Medium severitydata quality
Power BI Refresh Error:
MALFORMED_RECORD_IN_PARSING
What does this error mean?
The JSON or CSV parser encountered a record that does not conform to the expected schema or format. In FAILFAST mode, Databricks raises this error immediately; in PERMISSIVE mode, the bad record is replaced with NULL values.
Common causes
- 1A JSON field contains a value that cannot be cast to the declared schema type (e.g. a string where an integer is expected)
- 2A CSV row has a different number of fields than the header row
- 3A multi-line JSON record is split across lines and read_csv or spark.read.json is used without multiLine option
- 4An upstream system changed its output format without updating the reader schema
- 5A file is partially corrupted or truncated mid-record
How to fix it
- 1Switch mode to PERMISSIVE: spark.read.option('mode', 'PERMISSIVE') and inspect the _corrupt_record column.
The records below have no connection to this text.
Relaxed structures from a DFT study of these cases:
- bis(ethylcyclopentadienyl)ruthenium adsorbed on a full inhibitor layer of acetic acid (bound by AcOH → C2H3O2* + ½ H2; 6.7 per nm²) on bare Cu(111)
- the reaction [C2H3O2]* + Ru(EtCp)2 → EtCp* + [C2H3O2]Ru(EtCp)* (Ru(EtCp)2 = bis(ethylcyclopentadienyl)ruthenium) at a full inhibitor layer of acetic acid (bound by AcOH → C2H3O2* + ½ H2; 6.7 per nm²) on bare Cu(111)
- bis(ethylcyclopentadienyl)ruthenium adsorbed on a full inhibitor layer of acetic acid (bound by AcOH → C2H3O2* + ½ H2; 6.7 per nm²), less one molecule per cell, on bare Cu(111)
- the reaction Ru(EtCp)2 → C14H17Ru* + H* (by C-H scission; Ru(EtCp)2 = bis(ethylcyclopentadienyl)ruthenium) at a full inhibitor layer of acetic acid (bound by AcOH → C2H3O2* + ½ H2; 6.7 per nm²), less one molecule per cell, on bare Cu(111)
- the reaction Ru(EtCp)2 → Ru(EtCp)* + EtCp* (Ru(EtCp)2 = bis(ethylcyclopentadienyl)ruthenium) at a full inhibitor layer of acetic acid (bound by AcOH → C2H3O2* + ½ H2; 6.7 per nm²), less one molecule per cell, on bare Cu(111)

They can include metastable forms and reference structures, such as a clean host or a free molecule. Learned potentials proposed many of the starting structures, and made any amorphous part.

A slab (C32Cu108H45O18Ru), relaxed in r2SCAN+rVV10 with the first 54 atoms held:
204
Lattice="13.0813 0 0 -6.5407 11.3288 0 0 0 30" pbc="T T F"
Cu 2.907 0 6
Cu 7.267 0 6
Cu 11.628 0 6
Cu 0.727 1.259 6
Cu 5.087 1.259 6
Cu 9.448 1.259 6
Cu -1.454 2.518 6
Cu 2.907 2.518 6
Cu 7.267 2.518 6
Cu 0.727 3.776 6
Cu 5.087 3.776 6
Cu 9.448 3.776 6
Cu -1.454 5.035 6
Cu 2.907 5.035 6
Cu 7.267 5.035 6
Cu -3.634 6.294 6
Cu 0.727 6.294 6
Cu 5.087 6.294 6
Cu -1.454 7.553 6
Cu 2.907 7.553 6
Cu 7.267 7.553 6
Cu -3.634 8.811 6
Cu 0.727 8.811 6
Cu 5.087 8.811 6
Cu -5.814 10.07 6
Cu -1.453 10.07 6
Cu 2.907 10.07 6
Cu 1.454 0 8.056
Cu 5.814 0 8.056
Cu 10.174 0 8.056
Cu -0.727 1.259 8.056
Cu 3.634 1.259 8.056
Cu 7.994 1.259 8.056
Cu 1.454 2.518 8.056
Cu 5.814 2.518 8.056
Cu 10.174 2.518 8.056
Cu -0.727 3.776 8.056
Cu 3.634 3.776 8.056
Cu 7.994 3.776 8.056
Cu -2.907 5.035 8.056
Cu 1.454 5.035 8.056
Cu 5.814 5.035 8.056
Cu -0.727 6.294 8.056
Cu 3.634 6.294 8.056
Cu 7.994 6.294 8.056
Cu -2.907 7.553 8.056
Cu 1.454 7.553 8.056
Cu 5.814 7.553 8.056
Cu -5.087 8.811 8.056
Cu -0.727 8.811 8.056
Cu 3.634 8.811 8.056
Cu -2.907 10.07 8.056
Cu 1.454 10.07 8.056
Cu 5.814 10.07 8.056
Cu 6.515 1.243 10.071
Cu 10.893 1.232 10.067
Cu 2.165 1.253 10.139
Cu -0.006 2.493 10.131
Cu 4.352 2.5 10.144
Cu 8.72 2.499 10.058
Cu 2.146 3.747 10.092
Cu -2.177 3.77 10.113
Cu 6.537 3.783 10.104
Cu -0.026 5.024 10.112
Cu 4.361 5.003 10.117
Cu 8.722 5.027 10.108
Cu 2.167 6.245 10.107
Cu -2.182 6.281 10.093
Cu 4.363 7.518 10.134
Cu 8.683 7.545 10.07
Cu 0.02 7.555 10.088
Cu -2.182 8.792 10.079
Cu 2.193 8.773 10.089
Cu 4.351 10.043 10.119
Cu -4.402 10.08 10.136
Cu -0.009 10.053 10.106
Cu -2.208 11.307 10.125
Cu 2.148 11.294 10.092
Cu 6.53 6.292 10.154
Cu 6.531 8.805 10.151
Cu 6.532 11.326 10.152
Cu 7.305 2.488 12.046
Cu -3.649 8.84 12.03
Cu 7.244 0.042 12.13
Cu 11.558 0.026 12.145
Cu 9.42 1.199 12.093
Cu 2.89 2.515 12.147
Cu 11.569 2.452 12.149
Cu 9.428 3.696 12.101
Cu 0.602 3.78 12.133
Cu 2.892 4.962 12.097
Cu -3.642 6.323 12.067
Cu 0.699 6.277 12.123
Cu -1.389 7.547 12.071
Cu 2.882 7.453 12.1
Cu 0.771 8.858 12.127
Cu -1.46 10.009 12.112
Cu 2.871 10.059 12.123
Cu 5.089 1.227 12.155
Cu 0.693 1.279 12.232
Cu 5.17 3.693 12.174
Cu -1.55 4.996 12.187
Cu 7.31 5.021 12.156
Cu 5.075 6.217 12.184
Cu 7.238 7.556 12.197
Cu 5.023 8.797 12.154
Cu 7.191 10.098 12.241
Cu -3.647 11.326 12.184
O -3.262 7.622 13.689
O 2.833 3.764 13.827
O -0.253 7.061 13.822
O 6.175 0.583 13.917
O 2.559 7.264 14.038
O 1.736 9.341 13.969
O 5.471 3.68 14.132
O 9.324 3.887 14.072
O 0.664 4.181 14.092
O 7.63 5.261 14.135
O 4.935 5.861 14.088
O 5.061 8.731 14.102
O -1.304 9.889 14.094
O 2.946 0.172 14.161
O 1.093 1.429 14.175
O -1.682 5.388 14.177
O 7.667 7.757 14.206
O 6.758 10.184 14.219
Ru 10.115 2.053 14.383
H 3.934 10.496 14.421
C -4.222 7.916 14.502
C 1.815 4.039 14.557
C -0.949 6.305 14.589
C 2.196 8.323 14.597
C -0.842 10.935 14.598
C 2.041 0.83 14.747
C 8.546 4.677 14.719
C 5.249 4.796 14.684
C 5.935 9.382 14.74
C 10.377 0.038 15.04
H 8.159 0.196 15.237
H 12.471 0.774 15.336
C 9.133 0.564 15.51
C 11.42 0.857 15.561
H -3.59 9.576 15.567
C -3.816 8.532 15.803
C 2.055 4.258 16.009
H 2.322 5.311 16.142
C -0.832 6.564 16.062
C 2.309 8.391 16.092
C -0.81 11.053 16.095
C 5.391 4.908 16.177
C 8.8 4.914 16.171
H -0.738 7.635 16.242
H -2.903 8.081 16.18
C 5.917 9.207 16.235
C 2.119 0.897 16.25
H 5.962 0.741 16.404
C 9.42 1.657 16.385
C 10.836 1.849 16.423
H 2.891 3.666 16.37
H 9.81 4.614 16.428
H 6.148 5.664 16.382
H 8.639 5.968 16.396
H 0.07 6.072 16.433
H 3.165 7.8 16.415
H 2.396 9.419 16.437
H 1.416 7.949 16.536
H 6.098 8.153 16.453
H -4.615 8.485 16.537
H -0.048 10.372 16.486
H -1.77 10.741 16.506
H 3.124 1.191 16.552
H -1.348 3.778 16.59
H 5.672 3.958 16.629
H 1.169 4.06 16.607
H 4.462 5.255 16.625
H -1.682 6.157 16.605
H 4.928 9.457 16.617
H 1.395 1.596 16.661
H 6.659 9.832 16.725
H -4.609 11.23 16.657
H 8.085 4.346 16.766
H 8.679 2.247 16.902
C -1.483 2.878 17.201
H -0.472 2.501 17.373
H 4.651 2.296 17.856
H 9.948 3.618 18.425
C 10.956 3.219 18.542
C 4.736 2.149 18.935
H 2.481 6.896 18.965
H 5.16 1.159 19.113
H -1.53 3.962 19.071
H 4.396 5.047 19.128
C 2.333 5.832 19.094
H 10.884 2.331 19.174
C 3.331 4.868 19.182
C 1.06 5.178 19.248
H 0.099 5.676 19.249
H 2.705 1.494 19.274
H 5.444 2.889 19.312
C 2.707 3.61 19.388
C 1.296 3.824 19.424
C 3.374 2.296 19.608
H 0.562 3.05 19.6
H 3.499 2.128 20.689

A slab (C32Cu108H45O18Ru), relaxed in r2SCAN+rVV10 with the first 54 atoms held:
204
Lattice="13.0813 0 0 -6.5407 11.3288 0 0 0 30" pbc="T T F"
Cu 2.907 0 6
Cu 7.267 0 6
Cu 11.628 0 6
Cu 0.727 1.259 6
Cu 5.087 1.259 6
Cu 9.448 1.259 6
Cu -1.454 2.518 6
Cu 2.907 2.518 6
Cu 7.267 2.518 6
Cu 0.727 3.776 6
Cu 5.087 3.776 6
Cu 9.448 3.776 6
Cu -1.454 5.035 6
Cu 2.907 5.035 6
Cu 7.267 5.035 6
Cu -3.634 6.294 6
Cu 0.727 6.294 6
Cu 5.087 6.294 6
Cu -1.454 7.553 6
Cu 2.907 7.553 6
Cu 7.267 7.553 6
Cu -3.634 8.811 6
Cu 0.727 8.811 6
Cu 5.087 8.811 6
Cu -5.814 10.07 6
Cu -1.453 10.07 6
Cu 2.907 10.07 6
Cu 1.454 0 8.056
Cu 5.814 0 8.056
Cu 10.174 0 8.056
Cu -0.727 1.259 8.056
Cu 3.634 1.259 8.056
Cu 7.994 1.259 8.056
Cu 1.454 2.518 8.056
Cu 5.814 2.518 8.056
Cu 10.174 2.518 8.056
Cu -0.727 3.776 8.056
Cu 3.634 3.776 8.056
Cu 7.994 3.776 8.056
Cu -2.907 5.035 8.056
Cu 1.454 5.035 8.056
Cu 5.814 5.035 8.056
Cu -0.727 6.294 8.056
Cu 3.634 6.294 8.056
Cu 7.994 6.294 8.056
Cu -2.907 7.553 8.056
Cu 1.454 7.553 8.056
Cu 5.814 7.553 8.056
Cu -5.087 8.811 8.056
Cu -0.727 8.811 8.056
Cu 3.634 8.811 8.056
Cu -2.907 10.07 8.056
Cu 1.454 10.07 8.056
Cu 5.814 10.07 8.056
Cu 0.007 -0.001 10.141
Cu 10.914 1.231 10.097
Cu 6.528 1.261 10.072
Cu 4.322 2.502 10.091
Cu 8.713 2.501 10.059
Cu 2.147 3.746 10.137
Cu 6.537 3.773 10.074
Cu 10.896 3.77 10.094
Cu -0.031 5.012 10.124
Cu 4.339 5.009 10.119
Cu 8.719 5.027 10.085
Cu -2.195 6.294 10.121
Cu 2.175 6.271 10.053
Cu 6.521 6.271 10.114
Cu -0.005 7.54 10.079
Cu 4.386 7.515 10.112
Cu 8.718 7.553 10.114
Cu 2.183 8.802 10.063
Cu 6.514 8.814 10.136
Cu 4.352 10.05 10.121
Cu -0.015 10.08 10.097
Cu -2.206 11.286 10.121
Cu 2.172 11.31 10.106
Cu 2.177 1.224 10.157
Cu 0 2.503 10.154
Cu -2.177 8.805 10.151
Cu -4.383 10.052 10.151
Cu 2.898 7.539 12.022
Cu 0.745 8.815 12.046
Cu 11.583 0 12.136
Cu 7.264 0.085 12.113
Cu 5.077 1.237 12.052
Cu 9.44 1.28 12.079
Cu 7.3 2.525 12.103
Cu 11.561 2.522 12.143
Cu 5.122 3.7 12.072
Cu 9.419 3.708 12.124
Cu 2.879 5.019 12.108
Cu 7.297 4.968 12.115
Cu 9.446 6.242 12.127
Cu 0.738 6.31 12.063
Cu -1.389 7.522 12.146
Cu 7.195 7.586 12.094
Cu 2.838 10.081 12.133
Cu 0.717 1.279 12.195
Cu 2.912 2.524 12.181
Cu 0.626 3.797 12.223
Cu -1.54 4.997 12.171
Cu 5.065 6.195 12.212
Cu -3.604 8.756 12.162
Cu 5.007 8.755 12.19
Cu 7.235 10.046 12.185
Cu -1.373 10.059 12.208
Cu -3.603 11.283 12.206
O 7.846 6.449 13.601
O 1.945 5.955 13.757
O 5.588 3.535 13.977
O 2.462 9.613 14.039
O 7.058 0.475 14.052
O 0.905 1.463 14.141
O 2.828 2.613 14.147
O -2.287 5.544 14.1
O -0.916 7.272 14.109
O 4.327 8.373 14.069
O -3.479 8.783 14.118
O -0.8 10.001 14.138
O 7.019 9.955 14.148
O 5.08 11.056 14.058
O 0.511 4.314 14.233
O 4.927 5.668 14.16
O -3.401 11.026 14.152
H 9.424 0.93 14.307
H -1.108 1.935 14.546
C 5.216 4.541 14.65
C 1.284 5.23 14.593
C 3.322 8.894 14.627
C 1.858 2.05 14.726
C -1.641 6.468 14.726
C -3.399 9.897 14.71
C 6.04 10.534 14.686
C -0.083 10.881 14.678
Ru 9.711 3.824 14.776
C 7.787 6.261 14.875
C 9.769 1.688 14.998
C 11.1 2.212 15.112
H 6.078 7.406 15.345
O 8.284 5.249 15.409
H 7.604 8.236 15.542
C 7.102 7.284 15.708
C 8.961 2.259 16.024
C 1.468 5.564 16.034
C 5.074 4.345 16.129
C 3.128 8.672 16.1
C 1.83 2.062 16.228
H 7.907 2.073 16.158
C 11.101 3.103 16.223
H 2.531 5.682 16.246
H 1.01 6.535 16.223
C -1.775 6.569 16.209
C -3.33 9.878 16.212
C 5.995 10.601 16.188
C 0.077 10.857 16.173
H 4.07 3.953 16.299
H 2.084 8.448 16.309
H 1.131 10.973 16.424
H 5.785 3.604 16.482
H -2.831 6.541 16.483
H 3.768 7.87 16.46
H -6.161 11.046 16.55
H 5.152 11.201 16.524
H 6.08 0.378 16.601
H 2.364 1.178 16.582
H 0.806 2.024 16.595
H 2.327 2.94 16.632
H -1.122 3.656 16.579
H -1.304 7.483 16.559
H -2.897 8.95 16.57
H 3.374 9.597 16.626
H 5.924 9.593 16.6
H -0.315 9.934 16.594
H -4.346 9.953 16.606
H -2.759 10.729 16.577
H 1.025 4.832 16.705
H 5.183 5.281 16.672
H -1.287 5.723 16.696
C 9.797 3.12 16.819
H 7.121 7.001 16.759
H 7.476 4.571 17.616
C 9.446 3.827 18.088
H 9.928 4.809 18.1
H 7.469 2.986 18.401
C 7.959 3.962 18.377
H 4.3 6.72 18.353
H 4.025 4.213 18.747
H 9.922 3.263 18.9
H -0.942 4.061 19.206
C -0.01 4.607 19.214
C 0.125 6.04 19.224
H -0.692 6.749 19.21
H 1.511 3.012 19.324
C 1.259 4.063 19.28
H 7.804 4.43 19.35
C 2.207 5.142 19.332
C 4.497 6.242 19.317
C 1.483 6.353 19.288
H 1.905 7.347 19.326
H 5.567 6.036 19.382
C 3.681 4.966 19.469
H 4.244 6.965 20.095
H 3.897 4.518 20.45

A slab (C18Cu108H27O18), relaxed in r2SCAN+rVV10 with the first 54 atoms held:
171
Lattice="13.0813 0 0 -6.5407 11.3288 0 0 0 25" pbc="T T F"
Cu 2.907 0 6
Cu 7.267 0 6
Cu 11.628 0 6
Cu 0.727 1.259 6
Cu 5.087 1.259 6
Cu 9.448 1.259 6
Cu -1.454 2.518 6
Cu 2.907 2.518 6
Cu 7.267 2.518 6
Cu 0.727 3.776 6
Cu 5.087 3.776 6
Cu 9.448 3.776 6
Cu -1.454 5.035 6
Cu 2.907 5.035 6
Cu 7.267 5.035 6
Cu -3.634 6.294 6
Cu 0.727 6.294 6
Cu 5.087 6.294 6
Cu -1.454 7.553 6
Cu 2.907 7.553 6
Cu 7.267 7.553 6
Cu -3.634 8.811 6
Cu 0.727 8.811 6
Cu 5.087 8.811 6
Cu -5.814 10.07 6
Cu -1.453 10.07 6
Cu 2.907 10.07 6
Cu 1.454 0 8.056
Cu 5.814 0 8.056
Cu 10.174 0 8.056
Cu -0.727 1.259 8.056
Cu 3.634 1.259 8.056
Cu 7.994 1.259 8.056
Cu 1.454 2.518 8.056
Cu 5.814 2.518 8.056
Cu 10.174 2.518 8.056
Cu -0.727 3.776 8.056
Cu 3.634 3.776 8.056
Cu 7.994 3.776 8.056
Cu -2.907 5.035 8.056
Cu 1.454 5.035 8.056
Cu 5.814 5.035 8.056
Cu -0.727 6.294 8.056
Cu 3.634 6.294 8.056
Cu 7.994 6.294 8.056
Cu -2.907 7.553 8.056
Cu 1.454 7.553 8.056
Cu 5.814 7.553 8.056
Cu -5.087 8.811 8.056
Cu -0.727 8.811 8.056
Cu 3.634 8.811 8.056
Cu -2.907 10.07 8.056
Cu 1.454 10.07 8.056
Cu 5.814 10.07 8.056
Cu 6.519 1.248 10.059
Cu 10.911 1.215 10.081
Cu 0.017 2.5 10.128
Cu 4.323 2.502 10.092
Cu 8.712 2.497 10.059
Cu 2.157 3.749 10.137
Cu 6.536 3.776 10.078
Cu 10.898 3.766 10.066
Cu -0.021 5.014 10.109
Cu 4.343 5.013 10.126
Cu 8.716 5.038 10.091
Cu -2.201 6.303 10.119
Cu 2.178 6.27 10.05
Cu 6.516 6.276 10.124
Cu -0.015 7.538 10.091
Cu 4.389 7.52 10.12
Cu 8.715 7.545 10.132
Cu 2.178 8.801 10.06
Cu 4.358 10.049 10.14
Cu -0.02 10.074 10.098
Cu -2.212 11.28 10.127
Cu 2.171 11.295 10.098
Cu 0.001 0 10.156
Cu 2.177 1.222 10.163
Cu -2.181 8.8 10.162
Cu 6.521 8.809 10.155
Cu -4.391 10.053 10.155
Cu 5.076 1.236 12.05
Cu 2.892 7.544 12.011
Cu 7.272 0.07 12.095
Cu 9.443 1.264 12.071
Cu 7.289 2.506 12.067
Cu 11.585 2.495 12.066
Cu 5.117 3.702 12.082
Cu 9.43 3.692 12.072
Cu -1.506 4.983 12.097
Cu 2.871 5.029 12.121
Cu 7.282 4.951 12.117
Cu 0.743 6.315 12.061
Cu 7.204 7.578 12.136
Cu 0.74 8.812 12.056
Cu 2.849 10.07 12.143
Cu 11.565 0.017 12.176
Cu 0.717 1.284 12.206
Cu 2.91 2.531 12.183
Cu 0.636 3.794 12.206
Cu 5.042 6.205 12.241
Cu 9.467 6.249 12.175
Cu -1.388 7.528 12.189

- 2Use DROPMALFORMED to silently skip bad records, then investigate them separately from the _corrupt_record output.
- 3Validate schema compatibility between the reader's schema and a sample of new incoming files before processing.
- 4For multi-line JSON, add .option('multiLine', 'true') to the reader.
- 5Add a schema validation step upstream (e.g. Great Expectations or Delta Live Tables expectations) to reject malformed files before the pipeline runs.